There’s no such thing as outsourcing PR. If your business decided to wash its hands of everything related to PR in favor of the external counsel provided by an agency, then you’re probably getting little more in return than a handful of Mad Lib-style press releases replete with industry jargon and corporate buzzwords (i.e. revolutionary, innovative, synergy, etc.).
Clients pay the PR agency for the benefit of that agency’s experience, ability to “get ink” and aptitude for cultivating mutually beneficial relationships. But that doesn’t mean that clients can simply hand the agency the keys to the car and say, “we’ll see you at the end of the quarter.”
Although it might seem counter-intuitive,employing the talents of an agency actually increases the client’s responsibility to PR processes. When you choose to work with a PR agency, you are not delegating a task or business function; you’re committing yourself to a collaborative relationship. Ultimately, the success of the PR campaign hinges on the quality of that relationship.
The client-agency relationship is inherently symbiotic. The client relies on the agency’s ability to provide perspective that is difficult or even impossible to see from within the company. Conversely, the agency relies on the client to provide an exclusive, panoptical view of their business.

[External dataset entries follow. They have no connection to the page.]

Calculated properties

Ir deposited on Ir(111) by thermal ALD with alternating Ir(MeCp)(CHD) and H2O pulses, doses: 10 Pa for 2 s then 100 Pa for 10 s, with 5 s purges, chd: 1,3-cyclohexadiene by a mean-field microkinetic model on r²SCAN+rVV10//rev-vdW-DF2 (worse than guessing on published processes) (remark: this model missed its lab check; the model has no sink for the precursor's carbon, so any that stays limits growth; no growth of Ir; that may be false, as this functional puts deposition too far uphill) => net Ir growth per cycle (300 °C) 0.046 atoms/nm²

r2SCAN predicts that rhombohedral CrSnO2 (R-3m) has an atomic volume of 13 Å^3/atom.
r2SCAN+rVV10 gives a (101) slab of orthorhombic ThTaGe2 (Pnma) a vacuum work function of 3.5 eV.
HSE06, with r2SCAN's spin-orbit correction gives monoclinic Sr3Ga2As4 (C2/c) (light: sun, lifetime: 1, gap: HSE06, bands: semilocal) a calculated energy gap of the cell's light-absorbing material of 1.33 eV.
r2SCAN+rVV10 predicts that a (10-1) slab of monoclinic ZrTiTe3 (P21/m) has a vacuum work function of 4.4 eV.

{"formula": "MnFe3Ge8", "sg": "C222", "xc": "PET-OMat-S (machine-learned potential)", "softest optical mode frequency at q = 0 (negative if unstable) [1/cm]": 87.41}
{"formula": "ordered Hf₀.₄Zr₀.₆S₂", "case": "freestanding sheet, -2.4% in-plane biaxial strain", "xc": "PBE", "softest optical mode frequency at q = 0 (negative if unstable) [1/cm]": 23.54}
{"formula": "C", "case": "sheet, -1% uniaxial strain in its plane, at right angles to a shortest lattice vector", "xc": "PBE", "softest optical mode frequency at q = 0 (negative if unstable) [1/cm]": 869.9}
{"formula": "ordered TiSi₀.₅Ge₀.₅", "sg": "C2/m", "xc": "RPBE", "softest optical mode frequency at q = 0 (negative if unstable) [1/cm]": 82.16}
{"formula": "A15 Ta₃Au", "xc": "PBE", "softest optical mode frequency at q = 0 (negative if unstable) [1/cm]": 71.80}
{"formula": "SnZnTe₂", "case": "freestanding sheet, -1.5% in-plane biaxial strain", "xc": "PET-MAD-S 1.6 (machine-learned potential)", "softest optical mode frequency at q = 0 (negative if unstable) [1/cm]": 27.19}
{"formula": "alpha-HgS", "xc": "PBE+D3(BJ)", "softest optical mode frequency at q = 0 (negative if unstable) [1/cm]": 32.04}
{"formula": "YAl₃O₆", "sg": "R3", "case": "ε = -3.6% along [0001], all other strain components zero", "xc": "LDA", "softest optical mode frequency at q = 0 (negative if unstable) [1/cm]": 167.0}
First-principles data

PbAu5 (space group R32, No. 155) was studied in MACE-MPA-0 (machine-learned potential), where its cell volume per atom equals 20 Å^3/atom.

First-principles data

a (110)-oriented Pd5Ge surface in C2/m (13.3 Å thick layer) was studied in r²SCAN+SOC, where its electronic density of states near the Fermi level (within about 0.2 eV) equals 0.571 states/eV per atom.

nickel germanide in P4/nmm was studied in HSE06 hybrid DFT, where its electronic density of states near the Fermi level (within about 0.2 eV) equals 0.238 states/eV per atom and its average band velocity magnitude at EF equals 7.962 10⁵ m/s.

Pt2NiAl4 in R-3m was studied in r2SCAN meta-GGA, where its electronic density of states near the Fermi level (within about 0.2 eV) equals 0.388 states/eV per atom.

The (100) surface of YPd5Al2 in I4/mmm (6.1 Å film) was studied in DFT (PBEsol) (remark: doubtful), where its electronic density of states near the Fermi level (within about 0.2 eV) equals 0.320 states/eV per atom.

Within rMS-RPBEl, a sheet of CoTeS in P3m1 (4 monolayers) is found to have an electronic density of states near the Fermi level (within about 0.2 eV) of 0.455 states/eV per atom.

Within HSE06+D3(BJ), a sheet of PdNb2S4Se2 in C2/m (number of layers: 1) is found to have an electronic density of states near the Fermi level (within about 0.2 eV) of 0.140 states/eV per atom.

a (10-10)-oriented CaScSe2 surface in R-3m (6.8 Å thick layer) was studied in r²SCAN+SOC, where its electronic density of states near the Fermi level (within about 0.2 eV) equals 0.668 states/eV per atom.

a (110)-oriented ZrAg5 surface in P4/mmm (8.3 Å thick layer) was studied in HISS, where its electronic density of states near the Fermi level (within about 0.2 eV) equals 0.481 states/eV per atom.

Within r2SCAN meta-GGA, the (110) surface of MnFe4Ni5 in P4/m (3.9 Å film) is found to have an electronic density of states near the Fermi level (within about 0.2 eV) of 0.676 states/eV per atom, a spin polarization near the Fermi level of -53.67 % and a largest on-site spin moment of 3.649 μ_B.

a (110)-oriented Fr2NbBr6 surface in Fm-3m (15.2 Å thick layer) was studied in HISS, where its electronic density of states near the Fermi level (within about 0.2 eV) equals 0.580 states/eV per atom.

Within r²SCAN+rVV10, a (100)-oriented CoAu2Zn5 surface in I4/mmm (3.9 Å thick layer) is found to have an electronic density of states near the Fermi level (within about 0.2 eV) of 0.378 states/eV per atom.

The (001) surface of TiNbSb in P4/nmm (17.6 Å film) was studied in DFT-LDA, where its electronic density of states near the Fermi level (within about 0.2 eV) equals 0.874 states/eV per atom.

Simulation summary

Calculations on RbBiF4 [No. 166] with r2SCAN+U yield a compression modulus of 50 GPa.

With DFT-HSE06, we obtain for Gd2O3 [Cmce] a computed minimum direct energy gap of 5.53 eV. In experiments on Gd2O3 (C2/m), the optical gap is 5.1 eV (roughly, at an unstated temperature, by electron energy-loss spectroscopy, on a thinned polycrystal).

Calculations on Ba9Hg2Te9 [I4/mmm] with r2SCAN+rVV10 yield a heat of formation of -1.87 eV/atom.

Calculations on interstitial H in AlWO4F [C2/c] with the study of a defect (r2SCAN, against HSE06's band edges) yield a formation energy of the defect with the Fermi level at mid-gap, under growth conditions that favour it of 0.58 eV.

With the study of a defect in DD-RSH-CAM (with r2SCAN+rVV10's lattice and size correction), we obtain for interstitial H in GaAlP12N22 [Pm] a DD-RSH-CAM donor ionization energy of interstitial hydrogen (level below EC) of 0.76 eV, an acceptor charge transition level (CTL) of the defect above EV in DD-RSH-CAM of 3.25 eV, a min(ET − EV, EC − ET) for the deepest defect level in DD-RSH-CAM of 0.76 eV and a DD-RSH-CAM formation energy of H_i⁺ at the VBM referenced to H2 gas of -1.58 eV.

Calculations on BaPoO3 [Pnma] with DFT-r2SCAN yield a heat of formation of -1.96 eV/atom.

With r2SCAN+rVV10, we obtain for LiMg6InTe8 [No. 44] a crystal density of 4.03 g/cm³, an E_compound − E_competing phases of 13 meV/atom and a cohesive energy Ec of 3.14 eV/atom.

With r2SCAN+U, scaled to measurement, we obtain for LiCdAlF6 [No. 182] a r²SCAN+U emission energy Eem of Mn²⁺ of 2.42 eV.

First-principles data

We ran r2SCAN on the (100) facet of Pb2CuBS4 in I-4, no. 82 and found that its surface energy is 0.11 J/m2. When Sc6Pd7Al16 in R3m is calculated with r2SCAN, the formation energy is -0.71 eV/atom. When Sr3Ga3Ge2SbO14 in P321 is calculated with r2SCAN, the formation energy is -2.38 eV/atom. When TiTa4N5 in R-3m, no. 166 is calculated with r2SCAN, the shear modulus is 223 GPa and the Young's modulus is 550 GPa. When HfAg in Cmcm, no. 63 is calculated with r2SCAN (remark: the magnetic order is undecided), the magnetic moment is 0.00 μB/atom. When the (101) facet of LuAgSe2 in Pnma, no. 62 is calculated with r2SCAN (remark: perhaps lowered by a distortion), the surface energy is 0.47 J/m2. We ran r2SCAN on ScTi4N4 in C2/c and found that its volume is 10.9 Å³/atom. We ran r2SCAN on InMo3O6 in P1, no. 1 and found that its bulk modulus is 55 GPa. When the (001) facet of ordered AcGa0.5Al0.5O3 in P4/mmm, no. 123 is calculated with r2SCAN, the surface energy is 1.73 J/m2. When La2Zn3Cl12 in C2/c, no. 15 is calculated with r²SCAN+rVV10, the density is 3.50 g/cm³, the energy above competing phases is 57 meV/atom and the cohesive energy is 3.77 eV/atom. When Co21Cu6Al25Ge2 in Cmmm is calculated with r2SCAN (remark: the magnetic order is undecided), the magnetic moment is 0.00 μB/atom. When YAgTe2 in P-42_1m, no. 113 is calculated with a fit to the RPA's screening (on r²SCAN's bands), the inverse range of the screening is 1.23 Å⁻¹. We ran HSE06 on Li2LuYTe4 in P2/m, no. 10 and found that its calculated band gap is 1.08 eV. We ran HSE06 on Rb3AlP2 in Ibam, no. 72 and found that its calculated band gap is 1.29 eV. When Al2Te3 in P42/mnm is calculated with r2SCAN, the magnetic moment is 0.00 μB/atom. When the (110) facet of η-AuSn4 in Ccce, no. 68 is calculated with r2SCAN (remark: perhaps lowered by a distortion), the surface energy is 0.42 J/m2.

{"formula": "FeSiB", "sg": "Cmcm", "xc": "DFT (r2SCAN)", "V/N [Å³ per atom]": 10}
{"formula": "AgMg3Se4", "sg": "#221", "xc": "r2SCAN+rVV10", "V/N [Å³ per atom]": 20}
{"formula": "TaMn2", "sg": "#194", "case": "non-spin-polarized", "xc": "DFT (r2SCAN)", "V/N [Å³ per atom]": 13, "observed": "TaMn2 (P63/mmc): volume = 13.26 Å³/atom (diffraction)"}
{"formula": "Ti5Mn4Ag", "sg": "#123", "xc": "DFT (r2SCAN)", "V/N [Å³ per atom]": 14}
{"formula": "Ge3TeSe2", "sg": "P3m1", "xc": "vdW-DF3-opt2", "V/N [Å³ per atom]": 24}
{"formula": "Ti3Se4", "sg": "C2/m", "xc": "r2SCAN+rVV10", "V/N [Å³ per atom]": 20}
{"formula": "U2Fe2Sn", "sg": "#127", "xc": "DFT (r2SCAN)", "V/N [Å³ per atom]": 19, "observed": "volume = 18.34 Å³/atom (diffraction)"}
{"formula": "Ge2Sb2Se5", "sg": "P-3m1", "xc": "HSE06+D3", "V/N [Å³ per atom]": 24}
{"formula": "ordered In0.5Al0.5Sb", "sg": "#122", "xc": "DFT (r2SCAN)", "V/N [Å³ per atom]": 32}
{"formula": "Pt11CuGe24", "sg": "#10", "xc": "DFT (r2SCAN)", "V/N [Å³ per atom]": 18}
{"formula": "Mn5As4", "sg": "Cmc21", "xc": "DFT (r2SCAN)", "V/N [Å³ per atom]": 17}
{"formula": "CaHgO2", "sg": "#166", "xc": "HSE06+D3", "V/N [Å³ per atom]": 17}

ScCuPtSn in F-43m by PBEsol → density of states within about 0.2 eV of the Fermi energy 0.361 states/eV per atom, Fermi velocity averaged over the Fermi surface 5.133 10⁵ m/s, Hill-averaged shear modulus GH 27.45 GPa, VRH-averaged elastic modulus E 77.29 GPa, directionally averaged bare plasma frequency 3.928 eV, direction-averaged resistivity scaling figure of merit (ρ0λ) 17.19 10⁻¹⁶ Ω m²
YIrInGa4 in P4/mmm by HSE06 (remark: doubtful: differences from other cells or methods may come from unequal k-meshes, smearings or other settings) → density of states within about 0.2 eV of the Fermi energy 0.260 states/eV per atom
YGaCO in R-3m, -4.5% uniaxial strain along [1-100], other dimensions held by HSE06 → computed band gap 1.2 eV
BiAsTa2O8 in P-1 by PBEsol → computed band gap 2.7 eV
AlB3N4 in Cm, -0.8% uniaxial strain along [100] by LDA → computed lowest direct bandgap 2.995 eV
TlSbF4 in C2 by PBEsol (remark: doubtful: it relaxed to a cell whose proportions differ from the given one's by over 8%) → min. optical phonon freq. at Γ (imag. as negative) 42.54 1/cm
HgMg3TeSe3 in R3m by r2SCAN → maximum phonon frequency at Γ (simulation cell) 289.9 1/cm, E_mix (ref. HgMg3Se4 and HgMg3Te4, both P-43m) 13.17 meV per atom
EuC2 in I4/mmm by PET-OMat-S (machine-learned potential) (remark: without LO-TO splitting) → highest Γ-point phonon frequency 1749 1/cm [measured: EuC2 (C2/c): highest zone-centre phonon = 1837 cm⁻¹ (powder, Raman)]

DFT results

Q: What does HSE06 give for Ga2Si2O7 (space group #12) (-3.6% uniaxial strain parallel to [001])?
A: The calculated direct band gap is 5.636 eV.

Q: What does PBEsol give for RbLi2SbCl6 (space group R-3) (remark: doubtful)?
A: The hole eff. mass (directional harmonic avg.) is 4.001 m0.

Q: What does HSE06 give for Cd2Hg3ZnS6 (space group P3m1)?
A: The calculated direct band gap is 1.150 eV and the hole eff. mass (directional harmonic avg.) is 0.338 m0.

Task: estimate the rev-vdW-DF2 result for ordered PbS0.25Se0.5Te0.25 (space group #12) ((001) biaxial strain, ε = -0.75%) (remark: doubtful: the gap is so narrow that the bands may be inverted).
Answer: CBM effective mass 0.12 m0

Task: estimate the PBEsol result for ordered RbTe0.5Se0.5S2 (space group #1) (-2.4% uniaxial strain parallel to [001]).
Answer: energy relative to the unstrained structure 0.821 meV atom⁻¹ and stress along the uniaxial loading direction (positive for tension) -0.367 GPa

Q: What does r²SCAN+D3(BJ)-ATM give for C16H16N2S4 (space group #2) (at 2 GPa)?
A: The volume per atom is 9.4 Å3/atom.

Task: estimate the vdW-DF-cx result for Ni3C (nickel carbide) (space group #182).
Answer: DOS within ~0.2 eV of EF 0.667 states/eV per atom

Task: estimate the r²SCAN+SOC result for intermetallic Sc4PdPt2Ga (space group #166).
Answer: DOS within ~0.2 eV of EF 0.536 states/eV per atom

Task: estimate the PET-OMat-S+D3(BJ) (machine-learned potential) result for C2 Cl4 N3 P1 [Cmcm, orthorhombic] ((010) biaxial strain, ε = +1.5%).
Answer: volume 20 Å³ per atom

Q: What does HSE give for perovskite LaNiO3 [R-3c, rhombohedral] (uniaxially strained by -1.2% along [1-100]) (remark: doubtful: the cells may differ in a second way, such as a distortion that only some of them made, so their differences needn't come from the stated change)?
A: The volume is 11 Å³ per atom.
Experimentally, unstrained LaNiO3 (R-3c) has a volume of 11.25 Å³/atom (diffraction).

Q: What does optPBE-vdW give for Al1 Ga2 In1 Sb4 [C2, monoclinic]?
A: The volume is 32 Å³ per atom.

Q: What does GGA-PBEsol give for Cu1 O8 S2 Zn1 [C2/m, monoclinic] ((001) biaxial strain, ε = +0.75%)?
A: The volume is 11 Å³ per atom.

First-principles data

LiSbO3 (space group R3c) by r²SCAN → density 5.74 g/cm³, energy above competing phases 20 meV/atom, cohesive energy 4.36 eV/atom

The most successful PR campaigns result from cooperation between a strong in-house team and a talented agency. Now, when it comes to the client-agency relationship, you hear a lot of negative criticism about the head-nodding ways of spineless PR flacks who withhold council and instead let the client tell them exactly what to do. Let’s be clear, “head-nodding” does not denote cooperation. Clients, your PR agency, if it’s worth your money, will give you push-back. If it seems like your demonstrating exemplary PR skills because your agency is constantly telling you how spot-on you are, then there’s something wrong.
So, if you’re looking to outsource your PR because you simply don’t have enough time or resources to handle it in house, then you (and the agency you choose) are doomed from the start. A PR campaign can only be as good as the client-agency relationship from which it was conceived.